It is confirmed that minialign tends to split alignment over short indels. If such indel resides around the end of a read, the shorter one might be removed out from the resulting alignments. It is the most possible situation.
I want to examine the situation in my hand, could you tell me the sample url and the parameters? (Is this? http://www.pacb.com/blog/identifying-structural-variants-na12878-low-fold-coverage-sequencing-pacbio-sequel-system/ )
Thanks,
Hajime Suzuki
Though it is my personal impression, I think the NGM-LR currently performs the best on detecting indels ranging from 20 to 100 bases. It seems the performance of minialign is between NGM-LR and BWA-MEM, but much closer to the latter. I am now struggling to rescue such alignments with an additional supplementary alignment collection algorithm. It is different from the NGM-LR's convex gap-penalty function approach but I'm sure it will also works well on SV detection.

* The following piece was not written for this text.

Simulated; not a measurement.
{"formula": "Na2LaNpS4", "space_group": "P2/m", "property": "Bader charges", "method": {"name": "r²SCAN, with Bader's analysis of the density", "program": "our DFT code", "known_error": "In our tests on over 100 crystals, our DFT code's and VASP's mean charges of an element differed by 0.01 e in the median, and by about 0.3 e at most, in perchlorates, where our DFT code's match a calculation with all the electrons."}, "notes": ["A Bader charge is not an oxidation state: in a salt it's usually smaller, and in an alloy it also counts how the atoms share the space.", "Our own script averages the atoms' charges, and gives any maximum of the density on a bond between two like atoms of a non-metal or metalloid to those atoms.", "The values leave out spin–orbit coupling.", "The remaining notes are on the crystal's structure and ground state.", "A partly filled 5f shell has several states in r²SCAN, and a calculation can end in one that is up to 0.1 eV per atom above the lowest, with another gap and another ranking of the magnetic orders.", "The ground state's moments on neptunium are the spins alone, without the orbital moments that spin–orbit coupling brings. The real moments on neptunium, and their order, may be quite different, or they may vanish.", "r²SCAN puts the filled 5f levels of neptunium too high and the empty ones too low, so the real gap may be much wider than r²SCAN's.", "With spin–orbit coupling a gap in r²SCAN is usually too narrow, so it needn't be nearer the real one than the gap without.", "r²SCAN can choose the wrong magnetic order, or give one to a crystal that really has none."], "caution": "The crystal's structure or ground state is in some doubt; see the notes after the results.", "values": {"mean_charges_e": {"Na": 0.87, "La": 1.9, "Np": 1.89, "S": -1.38}, "mean_basin_volumes_Å3": {"Na": 9.7, "La": 21.0, "Np": 21.2, "S": 34.3}}, "structure": {"cell": {"a": 7.048, "b": 4.162, "c": 7.215, "beta": 109.92}, "sites": [["Na", "1a", 0, 0, 0], ["Na", "1f", 0, 0.5, 0.5], ["La", "1e", 0.5, 0.5, 0], ["Np", "1g", 0.5, 0, 0.5], ["S", "2m", 0.2636, 0, 0.7488], ["S", "2n", 0.2661, 0.5, 0.2606]], "relaxed_in": "r²SCAN", "starting_structure": "a calculated one from the Alexandria database"}, "ground_state": {"method": "r²SCAN", "program": "our DFT code", "energy_above_hull_meV_per_atom": 1, "magnetic_order": "antiferromagnetic", "kind_of_order_is_decided_in_this_method": false}, "notes_on_the_results": {"notes": ["The remaining notes are on the crystal's structure and ground state.", "The magnetic order is undecided, since the lowest states are too close to rank with confidence.", "The gap depends on the order: in r²SCAN and on the same k-points, another state, with a net moment of 4.0 μB per formula unit, has a gap that is 0.12 eV narrower."]}, "run_times": {"this_property": ["Our DFT code, r²SCAN single point with Bader charges (16 atoms, 112 k-points, spin-polarised): 46 s on 16 vCPUs (Intel Xeon)."]}}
26.31], [-8.94, 3.6, 26.3], [-3.12, 2.27, 46.92], [-3.77, 7.51, 46.86], [-1.06, 1.8, 46.17], [-1.78, 6.92, 46.26], [-1.54, 5.21, 44.91], [-3.11, 3.52, 44.97], [0.57, 4.28, 44.89], [-5.21, 4.46, 44.83], [-1.06, 1.28, 43.04], [-1.61, 6.54, 43.03], [-3.01, 2.3, 43.02], [-3.77, 7.38, 43.0], [-5.25, 4.41, 41.16], [-1.54, 5.24, 41.14], [-3.11, 3.56, 41.13], [0.42, 4.25, 41.11], [-3.75, 7.42, 39.32], [-0.91, 1.36, 39.33], [-1.65, 6.54, 39.27], [-3.01, 2.24, 39.27], [-3.28, 3.51, 37.48], [0.59, 4.3, 37.47], [-5.24, 4.5, 37.46], [-1.55, 5.16, 37.44], [-3.03, 2.19, 35.6], [-3.76, 7.46, 35.58], [-0.89, 1.34, 35.57], [-1.8, 6.47, 35.55], [-1.53, 5.2, 33.76], [-3.13, 3.58, 33.77], [0.57, 4.32, 33.71], [-5.23, 4.46, 33.71], [-1.06, 1.29, 31.92], [-1.63, 6.52, 31.9], [-3.02, 2.28, 31.9], [-3.77, 7.38, 31.88], [-5.25, 4.41, 30.07], [-1.52, 5.26, 30.05], [-3.08, 3.62, 30.06], [0.44, 4.26, 29.98], [-3.71, 7.35, 28.28], [-0.93, 1.4, 28.19], [-1.54, 6.61, 28.17], [-2.99, 2.34, 28.24], [-3.11, 3.48, 26.25], [0.42, 4.82, 26.75], [-5.21, 4.54, 26.37], [-1.69, 5.37, 26.32]], "relaxed_positions_A": [[-8.88, 2.96, 6.85], [-7.4, 4.44, 6.84], [-7.4, 4.44, 8.94], [-8.88, 2.96, 8.96], [-5.92, 5.92, 11.03], [-7.4, 4.44, 11.05], [-7.4, 4.44, 13.13], [-8.88, 5.92, 13.13], [-8.88, 2.96, 15.23], [-7.4, 4.44, 15.23], [-7.4, 4.44, 17.32], [-5.92, 2.96, 17.32], [-8.86, 2.97, 19.42], [-7.4, 4.45, 19.44], [-7.39, 4.46, 21.57], [-8.91, 2.94, 21.6], [-8.79, 3.05, 23.78], [-7.36, 4.5, 23.63], [-8.88, 5.92, 6.85], [-7.4, 7.4, 6.84], [-7.4, 7.4, 8.94], [-8.88, 5.92, 8.96], [-8.88, 2.96, 11.03], [-7.4, 7.4, 11.05], [-7.4, 7.4, 13.13], [2.96, 5.92, 13.13], [-8.88, 5.92, 15.23], [-7.4, 7.4, 15.23], [-7.4, 7.4, 17.32], [-5.92, 5.92, 17.32], [-8.89, 5.91, 19.42], [-7.4, 7.4, 19.4], [-7.4, 7.4, 21.4], [-8.84, 5.95, 21.58], [-8.95, 5.87, 23.73], [-7.47, 7.33, 24.54], [-5.92, 2.96, 6.85], [-4.44, 4.44, 6.84], [-4.44, 4.44, 8.94], [-5.92, 2.96, 8.96], [-2.96, 5.92, 11.03], [-4.44, 4.44, 11.05], [-4.44, 4.44, 13.13], [-5.92, 5.92, 13.13], [-5.92, 2.96, 15.23], [-4.44, 4.44, 15.23], [-4.44, 4.44, 17.32], [-2.96, 2.96, 17.32], [-5.92, 2.96, 19.43], [-4.45, 4.45, 19.42], [-4.43, 4.45, 21.52], [-5.93, 2.97, 21.52], [-5.88, 2.95, 23.63], [-4.39, 4.43, 23.56], [-5.92, 5.92, 6.85], [-4.44, 7.4, 6.84], [-4.44, 7.4, 8.94], [-5.92, 5.92, 8.96], [-5.92, 2.96, 11.03], [-4.44, 7.4, 11.05], [-4.44, 7.4, 13.13], [-8.88, 2.96, 13.13], [-5.92, 5.92, 15.23], [-4.44, 7.4, 15.23], [-4.44, 7.4, 17.32], [-2.96, 5.92, 17.32], [-5.91, 5.92, 19.42], [-4.45, 7.41, 19.43], [-4.45, 7.4, 21.57], [-5.95, 5.97, 21.57], [-5.82, 5.85, 23.76], [-4.46, 7.41, 23.68], [-2.96, 2.96, 6.85], [-1.48, 4.44, 6.84], [-1.48, 4.44, 8.94], [-2.96, 2.96, 8.96], [-0.0, 5.92, 11.03], [-1.48, 4.44, 11.05], [-1.48, 4.44, 13.13], [-2.96, 5.92, 13.13], [-2.96, 2.96, 15.23], [-1.48, 4.44, 15.23], [-1.48, 4.44, 17.32], [0.0, 2.96, 17.32], [-2.96, 2.96, 19.41], [-1.48, 4.44, 19.41], [-1.48, 4.44, 21.49], [-2.97, 2.96, 21.47], [-2.95, 2.96, 23.55], [-1.46, 4.43, 23.53], [-2.96, 5.92, 6.85], [-4.44, 1.48, 6.84], [-4.44, 1.48, 8.94], [-2.96, 5.92, 8.96], [-2.96, 2.96, 11.03], [-4.44, 1.48, 11.05], [-4.44, 1.48, 13.13], [-5.92, 2.96, 13.13], [-2.96, 5.92, 15.23], [-4.44, 1.48, 15.23], [-4.44, 1.48, 17.32], [0.0, 5.92, 17.32], [-2.96, 5.93, 19.42], [-4.44, 1.48, 19.41], [-4.44, 1.48, 21.51], [-2.97, 5.94, 21.5], [-2.92, 5.91, 23.65], [-4.44, 1.49, 23.61], [2.96, 5.92, 6.85], [-10.36, 4.44, 6.84], [-10.36, 4.44, 8.94], [2.96, 5.92, 8.96], [-8.88, 5.92, 11.03], [-10.36, 4.44, 11.05], [-10.36, 4.44, 13.13], [0.0, 2.96, 13.13], [0.0, 0.0, 15.23], [-10.36, 4.44, 15.23], [-10.36, 4.44, 17.32], [-8.88, 2.96, 17.32], [2.95, 5.92, 19.41], [-10.35, 4.43, 19.44], [-10.36, 4.42, 21.56], [-8.85, 8.84, 21.57], [-0.13, 0.09, 23.74], [-10.4, 4.41, 23.62], [-0.0, 2.96, 6.85], [1.48, 4.44, 6.84], [1.48, 4.44, 8.94], [-0.0, 2.96, 8.96], [2.96, 5.92, 11.03], [1.48, 4.44, 11.05], [1.48, 4.44, 13.13], [0.0, 5.92, 13.13], [0.0, 2.96, 15.23], [1.48, 4.44, 15.23], [1.48, 4.44, 17.32], [-8.88, 5.92, 17.32], [0.0, 2.96, 19.42], [1.49, 4.43, 19.42], [1.48, 4.43, 21.54], [0.01, 2.95, 21.49], [-0.03, 2.97, 23.58], [1.48, 4.42, 23.62], [-0.0, 5.92, 6.85], [-1.48, 1.48, 6.84], [-1.48, 1.48, 8.94], [-0.0, 5.92, 8.96], [-0.0, 2.96, 11.03], [-1.48, 1.48, 11.05], [-1.48, 1.48, 13.13], [-2.96, 2.96, 13.13], [0.0, 5.92, 15.23], [-1.48, 1.48, 15.23], [-1.48, 1.48, 17.32], [2.96, 5.92, 17.32], [-0.0, 5.92, 19.42], [-1.47, 1.47, 19.41], [-1.49, 1.48, 21.51], [0.01, 5.92, 21.49], [-0.02, 5.92, 23.6], [-1.53, 1.52, 23.57], [-7.54, 6.63, 47.03], [0.68, 2.99, 46.97], [-5.48, 6.16, 46.28], [-9.17, 5.36, 46.37], [-8.92, 3.66, 45.02], [-7.53, 7.88, 45.08], [-6.81, 2.73, 45.0], [2.2, 5.86, 44.94], [-5.48, 5.64, 43.15], [-9.0, 4.98, 43.13], [-7.44, 6.66, 43.13], [0.68, 2.86, 43.11], [2.16, 5.82, 41.27], [-8.93, 3.69, 41.25], [-7.54, 7.92, 41.24], [-6.97, 2.69, 41.22], [0.7, 2.91, 39.43], [-5.34, 5.73, 39.44], [-9.03, 4.99, 39.38], [-7.43, 6.61, 39.38], [-7.7, 7.87, 37.59], [-6.79, 2.75, 37.57], [2.17, 5.91, 37.56], [-8.93, 3.6, 37.55], [-7.45, 6.56, 35.71], [0.69, 2.95, 35.69], [-5.32, 5.7, 35.68], [-9.19, 4.91, 35.66], [-8.91, 3.65, 33.87], [-7.56, 7.94, 33.88], [-6.82, 2.77, 33.82], [2.18, 5.87, 33.82], [-5.49, 5.65, 32.03], [-9.01, 4.97, 32.01], [-7.44, 6.64, 32.0], [0.68, 2.86, 31.99], [2.18, 5.83, 30.12], [-8.98, 3.69, 30.12], [-7.54, 7.87, 30.02], [-7.03, 2.69, 30.14], [0.77, 2.96, 28.27], [-5.27, 5.64, 28.22], [-8.98, 4.95, 28.18], [-7.39, 6.57, 28.12], [-7.6, 7.91, 26.3], [-7.0, 3.03, 27.0], [2.22, 5.93, 26.38], [-9.01, 3.6, 26.33], [-3.1, 2.19, 47.03], [-3.76, 7.43, 46.97], [-1.05, 1.72, 46.28], [-1.77, 6.84, 46.37], [-1.53, 5.13, 45.02], [-3.09, 3.44, 45.08], [0.58, 4.21, 45.0], [-5.2, 4.38, 44.94], [-1.05, 1.2, 43.15], [-1.6, 6.46, 43.13], [-3.0, 2.22, 43.13], [-3.76, 7.3, 43.11], [-5.23, 4.34, 41.27], [-1.53, 5.17, 41.25], [-3.1, 3.48, 41.24], [0.43, 4.17, 41.22], [-3.74, 7.35, 39.43], [-0.9, 1.29, 39.44], [-1.64, 6.47, 39.38], [-2.99, 2.17, 39.38], [-3.27, 3.43, 37.59], [0.6, 4.23, 37.57], [-5.22, 4.43, 37.56], [-1.54, 5.08, 37.55], [-3.01, 2.12, 35.71], [-3.75, 7.39, 35.69], [-0.88, 1.27, 35.68], [-1.79, 6.39, 35.66], [-1.52, 5.13, 33.87], [-3.12, 3.51, 33.88], [0.58, 4.25, 33.82], [-5.21, 4.39, 33.82], [-1.05, 1.21, 32.03], [-1.62, 6.45, 32.01], [-3.01, 2.21, 32.0], [-3.76, 7.3, 31.99], [-5.27, 4.3, 30.17], [-1.5, 5.17, 30.16], [-3.07, 3.5, 30.09], [0.46, 4.17, 30.1], [-3.7, 7.28, 28.41], [-0.76, 1.29, 28.25], [-1.54, 6.52, 28.3], [-2.91, 2.15, 28.25], [-3.36, 4.04, 27.23], [0.38, 4.73, 26.9], [-5.36, 4.34, 26.35], [-1.74, 5.27, 26.4]], "largest_force_eV_per_A": 0.01}, "run_times": ["structure search with the learned potential PET-MAD and D3 (258 atoms): 255 s on 16 vCPUs (Intel Xeon).", "r²SCAN+rVV10 potentials and edges of a bulk crystal in our DFT code, 2 runs (2 to 12 atoms): 6 to 20 s each on 16 vCPUs (AMD EPYC, Intel Xeon).", "HSE06 band edges of a bulk crystal in our DFT code, 2 runs (2 to 12 atoms): 4 to 51 s each on 16 vCPUs (AMD EPYC).", "r²SCAN+rVV10 relaxation of a slab in our DFT code, 4 runs (96 to 258 atoms): 160 to 4,128 s each on 16 vCPUs (AMD EPYC).", "r²SCAN+rVV10 single point of a slab in our DFT code, 3 runs (96 to 258 atoms): 44 to 441 s each on 16 vCPUs (AMD EPYC)."]}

I've just added MD tag option in the release 0.5.0 (enabled with -TMD
flag; passing -TNM,MD
result in equivalent output with samtools calmd
). Please try it out😄
https://github.com/ocxtal/minialign/tree/minialign-0.5.0
Hajime Suzuki
It would be useful to implement calculation of the MD tag just like BWA does it. This allows to perform simple variant calling and estimating error rates from the BAM file alone without a reference.